The Fathers Speak:
St. Clement of
Alexandria
St. Clement was born about A.D. 150,
to pagan parents. He converted to
Christianity and became the director of a school for catechumens in Egypt. Persecution forced him to leave Egypt in the
early third century. In the text below,
he shares a meditation on God and on natural faith.
[It
is not] possible to predicate any parts of [God]. For what is one is indivisible, and thereby
infinite – not in regard to its being clearly inconceivable, but in regard to
its being without dimensions and not having limits, for which reason it is
without form and name. And if we somehow
name Him, we do not do so properly, when we supply such names as the One, or
the Good, or Mind, or That Which Is, or Father, or God, or Creator, or
Lord. We so speak not as supplying His
name; but in our need we use beautiful names so that the mind may have these as
a support against erring in other respects.
For
each one by itself does not express God, but all together they are indicative
of the power of the Omnipotent. Predicates
are expressed either from what belongs to things themselves, or from their
relationship to each other; but nothing of this is applicable in reference to
God. Neither is he apprehended by the
science of demonstration; for it depends upon primary and better known
principles, while there is nothing antecedent to the Unbegotten.
That
which in other ages was not known has now been clearly shown and has now been
revealed to the sons of men.
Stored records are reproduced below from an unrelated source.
## thermal (plasma-free) ALD of Ru on Ru(0001), Ru3(CO)12 + H2 chemistry, doses: 10 Pa for 2 s then 100 Pa for 10 s, with 5 s purges
a mean-field microkinetic model on r²SCAN+rVV10//rev-vdW-DF2 (worse than guessing on published processes) results
remark: this model missed its lab check; the model has no sink for the precursor's carbon, so any that stays limits growth; no growth of Ru; that may be false, as this functional puts deposition too far uphill
net Ru growth per cycle (100 °C): 0.15 atoms/nm²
DFT results

compound  space group  system  functional  remark  E_vac − EF [eV]
tetragonal TiCoPtGa  I-4m2, #119  (100) surface, thickness t = 9.6 Å  SCAN+rVV10  -  4.47
Ta4N5  -  film with its surfaces parallel to the (100) planes, thickness t ≈ 14 Å  DFT-PBEsol  -  3.15
monoclinic Tl2RuCl2Br4  C2/m, #12  (110) surface, thickness t = 22.6 Å  DFT-PBEsol  -  5.83
tetragonal ZrCo4P2  P42/mnm, #136  (001) surface, thickness t = 8.7 Å  DFT-HSE06  doubtful  4.38
cubic MgHfZn2  Fm-3m, #225  (110) surface, thickness t = 4.6 Å  DFT-PBEsol  -  3.86
tetragonal Ca3AgIn2  P4/mmm, #123  (110) surface, thickness t = 5.2 Å  rev-vdW-DF2  -  3.13
hexagonal InCuGa2O4  P-6m2, #187  (11-20) surface, thickness t = 7.5 Å  DFT-HSE06  doubtful  4.66
TaPd2  -  (001) film, about 12 Å thick  DFT-HSE06  -  5.28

DFT results

ScIrSi3 (I4mm), on the lattice of YIrSi3 / DFT (PBEsol) / lowest zone-centre optic mode frequency (negative when imaginary) 68.69 cm-1
InAl2P3 (Imm2), +2.4% equibiaxial strain in (001), other strain components zero / DFT (r2SCAN) / strain energy E_s 14.05 meV per atom / average in-plane stress (tensile positive) 4.070 GPa
SnS2 (Pnnm) / hybrid DFT (HSE06) / calculated direct band gap 1.024 eV [measured: SnS2 (P-3m1): smallest direct gap = 2.88 eV (optical measurement)]
chlorine azide (N3Cl) (Cmc21), pressurized to 2 GPa / rVV10 (remark: without LO-TO splitting) / maximum zone-center phonon frequency (no LO-TO splitting) 2080 cm-1
BeCd5Se2Te4 (P3m1) / DFT (r2SCAN) / directional harmonic mean hole mass ⟨1/m_h*⟩⁻¹ 0.307 m_0
L12 TiZn3 (Pm-3m) / PET-OMAD-S (machine-learned potential) / arithmetic mean of the Voigt and Reuss shear moduli 49.04 GPa / E_Hill 125.0 GPa / elastic stiffness constant C11 126.3 GPa / elastic stiffness constant C12 75.54 GPa / elastic stiffness constant C44 76.04 GPa / max. Γ phonon freq. (computed cell) 252.3 cm-1
ordered BiTeSe0.5S0.5 (P-1) / DFT (PBEsol) / theoretical density 7.223 g/cc / nearest-neighbor distance averaged over all atoms 2.739 Å / unit-cell parameter a 6.809 Å / lattice constant b 7.527 Å / c 7.884 Å / mean first-shell distance at the Bi site 2.963 Å
Mg2Pb2SnS5 (R3m), pressurized to 1 GPa / SOGGA / volume 21.4 Å^3/atom
HfTaNi2Ge4 (P4mm) / PET-OMat-S (machine-learned potential) / bulk modulus B_0 144 GPa
TaIrCoNi (I-4m2) / DFT (PBEsol) (remark: without LO-TO splitting) / maximum zone-center phonon frequency (no LO-TO splitting) 204 cm-1
NbNi2Sn (Fm-3m) / DFT (PBEsol) / formation energy from the elements -0.24 eV atom⁻¹
indium monoselenide (InSe) (I4/mmm) / DFT (PBEsol) / density of states within about 0.2 eV of the Fermi energy 0.281 states/eV per atom / mean magnitude of the group velocity on the Fermi surface 3.845 10⁵ m/s
TiRuPdGa (I-4m2) / DFT (PBEsol) / formation energy from the elements -0.66 eV atom⁻¹
CsRb2InBr4 (P2/m), uniaxial strain ε = +1.2% along [010] / DFT (r2SCAN) / unit-cell parameter a 8.472 Å / lattice constant b 4.980 Å / c 8.509 Å / theoretical density 3.630 g/cc / nearest-neighbor distance averaged over all atoms 3.440 Å / distance from rubidium to the closest atom in its first coordination shell 3.400 Å
PbSb2SnO6 (R3) / MACE-MPA-0+D3(BJ) (machine-learned potential) / volume 18.7 Å^3/atom
Al5Ge (Cmmm) / DFT (PBEsol) / volume 16.5 Å^3/atom
TiAuIn (F-43m), +3% biaxial strain in the (001) plane / WC / strain energy E_s 16.00 meV per atom / average in-plane stress (tensile positive) 4.147 GPa
Sn5C (P-6m2) / DFT (r2SCAN) / theoretical density 5.869 g/cc / nearest-neighbor distance averaged over all atoms 2.531 Å / unit-cell parameter a 4.268 Å / c 21.73 Å / mean first-shell distance at the Sn site 2.697 Å
HfTiMoPd (F-43m) / hybrid DFT (HSE06) / bulk modulus B_0 176 GPa
ordered LuZnAl2Si0.5Ge0.5 (Amm2) / DFT (PBEsol) / density of states within about 0.2 eV of the Fermi energy 0.478 states/eV per atom
In3Al2N2P3 (R3m), +2.4% axial strain along [1-100] at fixed cross-section / DFT (PBEsol) (remark: without LO-TO splitting) / maximum zone-center phonon frequency (no LO-TO splitting) 673 cm-1
Sr2ZnGa3Al4 (P-4m2) / PET-OMAD-S (machine-learned potential) / volume 20.5 Å^3/atom
ordered HgTeSe1.5S0.5 (Cm), under biaxial strain of -1.5% in the (001) plane / EV93 / calculated direct band gap 0.866 eV
Cs2AuBr (P4/mmm) / hybrid DFT (HSE06) / theoretical density 5.373 g/cc / nearest-neighbor distance averaged over all atoms 3.778 Å / unit-cell parameter a 4.364 Å / c 8.807 Å / average nearest-neighbor distance at the 8-coordinate Br site 3.766 Å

Indeed,
there was always a natural manifestation of the one almighty God, among all
right thinking men; and the majority, who had not entirely divested themselves
of shame in the presence of the truth, apprehended the eternal beneficence through
divine providence…The Father and Creator of all things, therefore, is
apprehended by all means of an innate power and without instruction, in a
manner suitable to all…Nor is it possible for any race to live anywhere,
whether they be tillers of the soil or nomads, not even be they city-dwellers,
without being imbued with faith in a Higher Being.